▸ **What to produce**:
According to the travel post, in which city is the embassy that the writer reached after the border crossings?

▸ **Provided passage**:
August 12, 2008 · 1 Comment

It’s been a total nightmare lately. Here’s the latest… and maybe you experienced travellers have ideas on how to get through this mess?
 
Somewhere between England and Hamburg I got robbed (again), and my passport, wallet, bank cards, drivers license, etc. are all gone. The police in Hamburg were very helpful and managed to get me back on my feet. I spent most of the night with them trying to track down the bus I was on, finding the specific driver, making reports, and figuring out how to get my passport back. After a series of harry border crossings sans identity, I made it to the (nearest) embassy in Amsterdam and am currently staying with my voice teacher in Gouda. I tried to get back to Munich in order to go to the consulate there, but the railway wasn’t accommodating to the alternative forms of identity documentation that I have in the meantime (e.g. airline boarding passes, Eurail pass, police report).

▸ **Supplied information**:
Crystal & Symmetry & Functional & Result \\
\hline
GaAl5Sb6 & P-4m2 & r²SCAN & crystallographic density D$_x$ 4.395 g cm⁻³; ⟨d$_{NN}$⟩ 2.673 Å; unit cell dimension a 4.370 Å; unit-cell parameter c 18.50 Å; average nearest-neighbor distance at the 4-coordinate Sb site 2.674 Å \\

▸ **Your solution**:
Amsterdam